The research pipeline ingests academic literature so agents can ground decisions in published work rather than intuition. Implemented under teaparty/learning/research/.

Research memory is separate from episodic and procedural memory: it is external knowledge the organization consults, not knowledge it produced. The pipeline handles acquisition (fetching papers), extraction (turning PDFs into searchable text), and retrieval (indexing with source-weighted BM25).

Fetchers

arXiv (fetch_arxiv.py)

Queries the arXiv REST API for papers matching a keyword or phrase, writes structured records to an output directory, and maintains a registry (sources.json) for deduplication across runs.

Options include category filtering (e.g. cs.AI), sort order (relevance, lastUpdatedDate, submittedDate), pagination, and maximum result count. Each paper is written as a YAML-frontmattered markdown file with abstract, authors, dates, arXiv ID, and categories.

Semantic Scholar (fetch_semantic_scholar.py)

Three subcommands against the Semantic Scholar Graph API:

  • search — keyword/phrase search across the corpus
  • references — papers cited by a given paper
  • citations — papers that cite a given paper

Reference and citation traversal complements arXiv: once a seed paper is found, its local graph can be expanded in either direction to surface related work that keyword search would miss.

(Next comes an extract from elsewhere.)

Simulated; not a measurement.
{"formula": "Sc3Se2S", "space_group": "Immm", "property": "Raman spectrum", "method": {"name": "harmonic modes at Γ, from force constants by perturbation theory in r²SCAN", "program": "The DFT code, with our own scripts for the modes and their symmetries", "known_error": "In our tests on 8 metals, half of 23 measured Raman lines were met within 2.1%, but three were 13 to 15% off."}, "notes": ["Only a few kinds of bond are examined in naming a mode's motion, so it may also stretch others.", "The lines' areas aren't calculated.", "The k-points can move a metal's low modes far: in our tests a denser mesh raised one by half in one metal, and made a large imaginary one real in another.", "Wavevectors q are in the reciprocal axes of the conventional cell."], "caution": "Some of these results are doubtful; see the notes after them.", "values": {"lines_allowed_by_symmetry": 6, "strongest_line_cm-1": null, "strongest_line_percent_of_area": null, "strongest_line_efficiency_1e-9_per_cm_per_sr": null, "total_efficiency_1e-9_per_cm_per_sr": null, "lines": [{"frequency_cm-1": 98, "symmetry": "B3g", "kinetic_energy_and_motion": "Se 58%, Sc 42%"}, {"frequency_cm-1": 141, "symmetry": "B2g", "kinetic_energy_and_motion": "Se 80%, Sc 20%"}, {"frequency_cm-1": 164, "symmetry": "Ag", "kinetic_energy_and_motion": "Se 86%"}, {"frequency_cm-1": 189, "symmetry": "B2g", "kinetic_energy_and_motion": "Sc 80%, Se 20%"}, {"frequency_cm-1": 199, "symmetry": "Ag", "kinetic_energy_and_motion": "Sc 86%; stretches Sc–Se"}, {"frequency_cm-1": 257, "symmetry": "B3g", "kinetic_energy_and_motion": "Sc 58%, Se 42%; stretches Sc–Se"}], "optical_modes_by_where_symmetry_allows_them": {"Raman": "2Ag + 2B2g + 2B3g", "infrared": "3B1u + 3B2u + 3B3u"}}, "structure": {"cell": {"a": 3.806, "b": 5.341, "c": 11.526}, "sites": [["Sc", "2a", 0, 0, 0], ["Sc", "4i", 0, 0, 0.3548], ["Se", "4j", 0.5, 0, 0.1719], ["S", "2d", 0.5, 0, 0.5]], "relaxed_in": "r²SCAN", "starting_structure": "a calculated one from the Alexandria database"}, "ground_state": {"method": "r²SCAN", "program": "dft", "energy_above_hull_meV_per_atom": 47, "magnetic_order": "none"}, "notes_on_the_results": {"notes": ["In r²SCAN the crystal has no gap, so any laser would be in resonance.", "Its harmonic spectrum, by frozen waves, has a mode of 122i cm⁻¹ at q = (1/2, 1/2, 1/2), so the crystal may distort at 0 K, and all of this is for the undistorted structure."]}, "run_times": {"this_property": ["r²SCAN DFPT Γ-point phonons with their ground state (6 atoms, 960 k-points): 9.2 min on 16 vCPUs (Intel Xeon)."]}}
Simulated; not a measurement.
{"formula": "Ca3Ni2Zn4", "space_group": "C2/m", "property": "electric field gradients and quadrupole couplings", "method": {"name": "r²SCAN", "program": "our DFT code", "known_error": "In our tests on 74 crystals, 83 quadrupole couplings of various elements lay typically 10% from the measured ones, and within 25% four times in five, though small ones can be far off."}, "notes": ["The gradients are for atoms at rest. Vzz is the tensor's principal value of largest size. A coupling is the size of eQVzz/h, for the isotope's tabulated quadrupole moment Q (Stone, IAEA, INDC(NDS)-0833, 2021). A site's number counts its element's sites in the structure's order.", "The gradient at Ni is less sure than the known error says. In our repeats of gradients over 0.3 × 10²¹ V/m² that passed our other checks, our DFT code's and VASP's sizes differed by over a quarter at 17 of 48 sites of Ni and 12 of 44 of Ir, against 4% of all others."], "caution": "Some of these results are doubtful; see the notes after them.", "structure": {"cell": {"a": 10.085, "b": 4.433, "c": 8.183, "beta": 103.35}, "sites": [["Ca", "2a", 0, 0, 0], ["Ca", "4i", 0.3771, 0, 0.307], ["Ni", "4i", 0.3103, 0, 0.6345], ["Zn", "4i", 0.1037, 0, 0.4132], ["Zn", "4i", 0.2824, 0, 0.9159]], "relaxed_in": "r²SCAN", "starting_structure": "a calculated one from the Alexandria database"}, "values": {"sites": {"Ca1": {"Vzz_1e21_V_per_m2": 1.02, "asymmetry": 0.61, "isotope": "43Ca", "quadrupole_coupling_size_MHz": 1.0, "highest_NQR_line_MHz": 0.207}, "Ca2": {"Vzz_1e21_V_per_m2": 0.96, "asymmetry": 0.14, "isotope": "43Ca", "quadrupole_coupling_size_MHz": 0.945, "highest_NQR_line_MHz": 0.202}, "Ni": {"Vzz_1e21_V_per_m2": -1.85, "asymmetry": 0.12, "isotope": "61Ni", "quadrupole_coupling_size_MHz": 7.26, "highest_NQR_line_MHz": 3.64}, "Zn1": {"Vzz_1e21_V_per_m2": -3.92, "asymmetry": 0.5, "Vzz_axis": "along b", "isotope": "67Zn", "quadrupole_coupling_size_MHz": 11.6, "highest_NQR_line_MHz": 3.32}, "Zn2": {"Vzz_1e21_V_per_m2": 4.51, "asymmetry": 0.93, "Vzz_axis": "at 85° to its shortest bond (to Ni)", "isotope": "67Zn", "quadrupole_coupling_size_MHz": 13.3, "highest_NQR_line_MHz": 3.56}}}, "ground_state": {"method": "r²SCAN", "program": "our DFT code", "energy_above_hull_meV_per_atom": 63, "magnetic_order": "none"}, "notes_on_the_results": {"notes": ["At Ca1, Ca2 and Ni, a coarser mesh of k-points may change the gradient by up to a quarter, or by 0.04 × 10²¹ V/m² where it is small.", "Where the asymmetry is near 1, Vzz's sign and axis say little."]}, "run_times": {"this_property": ["Our DFT code, r²SCAN single point with electric field gradients, 2 runs (9 atoms): 25 s (1,152 k-points) and 45 s (2,430 k-points) on 16 vCPUs (AMD EPYC)."]}}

Authenticated access via S2_API_KEY raises rate limits above the unauthenticated ~100 req / 5 min.

Extraction

extract_pdf.py downloads a PDF (or reads a local one) and extracts plain text. The primary path uses PyMuPDF (fitz) when available; the fallback uses a basic stdlib approach that extracts what it can from uncompressed streams.

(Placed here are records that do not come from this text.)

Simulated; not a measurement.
{"formula": "Y12MgCo6", "space_group": "Im-3", "property": "Bader charges", "method": {"name": "r²SCAN, with Bader's analysis of the density", "program": "our DFT code", "known_error": "In our tests on over 100 crystals, our DFT code's and VASP's mean charges of an element differed by 0.01 e in the median, and by about 0.3 e at most, in perchlorates, where our DFT code's match a calculation with all the electrons."}, "notes": ["A Bader charge is not an oxidation state: in a salt it's usually smaller, and in an alloy it also counts how the atoms share the space.", "Our own script averages the atoms' charges, and gives any maximum of the density on a bond between two like atoms of a non-metal or metalloid to those atoms.", "Electrons between the atoms, as in an electride, count as an atom's unless the density has a maximum there.", "The remaining notes are on the crystal's structure and ground state.", "r²SCAN puts the magnetic metals Cr, Fe and Co too low in energy beside many of their compounds, so one that has been made can seem unstable, most of all where that element is among its competing phases.", "r²SCAN can give a metal moments that are too large, or that the real one lacks, and can choose the wrong order."], "structure": {"cell": {"a": 9.804}, "sites": [["Y", "24g", 0, 0.1916, 0.3053], ["Mg", "2a", 0, 0, 0], ["Co", "12e", 0.1108, 0, 0.5]], "relaxed_in": "r²SCAN", "starting_structure": "a calculated one from the Alexandria database"}, "values": {"mean_charges_e": {"Y": 1.16, "Mg": -1.53, "Co": -1.86}, "mean_basin_volumes_Å3": {"Y": 21.3, "Mg": 40.6, "Co": 26.7}, "electrons_outside_the_atoms_per_formula_unit": 1.28}, "ground_state": {"method": "r²SCAN", "program": "our DFT code", "energy_above_hull_meV_per_atom": 26, "magnetic_order": "ferrimagnetic"}, "notes_on_the_results": {"notes": ["The density has maxima away from the nuclei, whose 1.28 electrons per formula unit belong to no atom.", "The basins leave out 3% of the cell, where the density is under 0.001 electrons per bohr³ or belongs to no atom."]}, "run_times": {"this_property": ["Our DFT code, r²SCAN single point with Bader charges (19 atoms, 6×6×6 k-mesh, spin-polarised): 63 s on 16 vCPUs (Intel Xeon)."]}}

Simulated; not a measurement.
{"formula": "Sc2Se2S", "space_group": "C2/m", "property": "band gap under pressure", "method": {"name": "r²SCAN, from cells of slightly less and more volume with the shape and atoms relaxed, at 0 K", "program": "dft", "known_error": "In our tests of r²SCAN on nine mostly stiff crystals without moments, the gap's dE/d ln V was on average 1.0 eV from the measured one and its dE/dP 7 meV per GPa, though a soft crystal's error per GPa can be many times that."}, "values": {"gap_slope_with_pressure_meV_per_GPa": -65.3, "gap_slope_with_log_volume_eV": 3.58, "least_direct_gap_slope_with_log_volume_eV": 1.9, "hydrostatic_bulk_modulus_GPa": 54.9}, "structure": {"cell": {"a": 6.526, "b": 11.458, "c": 6.487, "beta": 107.19}, "sites": [["Sc", "2a", 0, 0, 0], ["Sc", "2d", 0, 0.5, 0.5], ["Sc", "4g", 0, 0.3375, 0], ["Se", "8j", 0.2423, 0.164, 0.2519], ["S", "4i", 0.2745, 0, 0.7683]], "relaxed_in": "r²SCAN", "starting_structure": "a calculated one, made by putting other elements into a structure from the Materials Project or the Crystallography Open Database and relaxing it with the learned potential PET-OMat"}, "ground_state": {"method": "r²SCAN", "program": "dft", "energy_above_hull_meV_per_atom": 8, "band_gap_eV": 1.01, "magnetic_order": "none"}, "notes_on_the_results": {"notes": ["With 2% less and more volume (steps of 0.02 in ln V), and the shape and atoms relaxed, the pressure changes by +1.15 and −1.04 GPa, which is a bulk modulus of 54.9 GPa. Each 1% of volume changes a by 0.33%, b by 0.31% and c by 0.37%, and the angles too.", "The r²SCAN gap changes by −72 meV when squeezed and by +71 meV when stretched, so dE/d ln V is 3.58 eV and dE/dP is −65.3 meV per GPa.", "The least direct gap changes by −38 meV when squeezed and by +38 meV when stretched, so its dE/d ln V is 1.90 eV and its dE/dP is −34.6 meV per GPa.", "The remaining notes are on the crystal's structure and ground state.", "At its size, the gap in r²SCAN is typically 20 to 40% too narrow, by our tests, and can be under half the real one."]}, "run_times": {"this_property": ["r²SCAN relaxation in a fixed cell, 7 runs (10 atoms, 192 k-points): from 22 s (5 steps) to 51 s (3 steps) on 16 vCPUs, summing to 3.9 min.", "r²SCAN single point with band energies, 3 runs (10 atoms, bands at 58 k-points): from 12 s to 17 s (both of those: 36 k-points) on 4 vCPUs, summing to 45 s.", "Together these used 65 vCPU-minutes."]}}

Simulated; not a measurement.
{"formula": "Ca2ZrTiN4", "space_group": "P2/m", "property": "band gap", "method": {"name": "HSE06, without phonons or spin–orbit coupling, but for the values that name the coupling", "program": "dft", "known_error": "In our tests on 150 semiconductors to which it gave 1 to 4 eV, HSE06 missed the measured gap by 0.3 eV on average, and was up to about 1 eV too narrow in ionic ones."}, "structure": {"cell": {"a": 5.572, "b": 3.227, "c": 5.831, "beta": 108.55}, "sites": [["Ca", "1a", 0, 0, 0], ["Ca", "1e", 0.5, 0.5, 0], ["Zr", "1f", 0, 0.5, 0.5], ["Ti", "1g", 0.5, 0, 0.5], ["N", "2m", 0.2465, 0, 0.7118], ["N", "2n", 0.2719, 0.5, 0.2912]], "relaxed_in": "r²SCAN", "starting_structure": "a calculated one from the Alexandria database"}, "values": {"band_gap_eV": 1.06, "gap_type": "direct", "valence_top_at": "Γ", "conduction_bottom_at": "Γ", "least_direct_gap_eV": 1.06, "band_gap_with_spin_orbit_eV": 1.06}, "ground_state": {"method": "r²SCAN", "program": "dft", "energy_above_hull_meV_per_atom": 45, "band_gap_eV": 0.47, "magnetic_order": "none"}, "notes_on_the_results": {"notes": ["Spin–orbit coupling doesn't change the gap in r²SCAN on this structure, and so is taken not to change HSE06's."]}, "run_times": {"this_property": ["HSE06 single point with band energies (8 atoms, 150 k-points, bands at 1 k-point): 18 s on 16 vCPUs (AMD EPYC).", "r²SCAN+SOC single point with band energies (8 atoms, 144 k-points, with a search for the band edges over many further k-points): 12 s on 16 vCPUs (AMD EPYC).", "Together these used 8.0 vCPU-minutes.", "Of these, the runs added for a study of the band edges with spin–orbit coupling (methods run: r²SCAN+SOC) used 3.2 vCPU-minutes.", "A calculation may also rest on runs that weren't added for it."]}}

Exit is always 0 — an empty output file signals extraction failure. The caller decides what to do. This keeps the pipeline tolerant of the one pathological PDF that would otherwise block a batch run.

Indexing and retrieval

indexer.py maintains a SQLite FTS5 database over paper markdown files with YAML frontmatter. Retrieval supports:

  • BM25 scoring via FTS5
  • Citation-count boost — papers cited more heavily get a ranking bump
  • Source-type weighting — different source tiers (e.g. peer-reviewed vs preprint) carry different default weights
  • Section-scoped queries — retrieve against abstract, notes, relevance, or full_text sections
  • MMR re-ranking for diversity, preventing near-duplicate results from dominating top-k

The database is initialized with --init, populated with --source <papers_dir> --registry <sources.json>, and queried with --query "..." --top-k N.

How it connects

Research retrieval is invoked by agents during planning and by researchers during deep literature passes. It does not promote into episodic memory — a paper is not a learning, it is a source. When agents form their own conclusions from a paper, those conclusions enter the episodic system through the normal extraction path, and the paper ID can be preserved in the entry's metadata for traceability.

For the broader research approach (how topics are selected, how papers are digested, how findings feed design), see the research skills (/research, /digest, /intake) and the research index under docs/research/.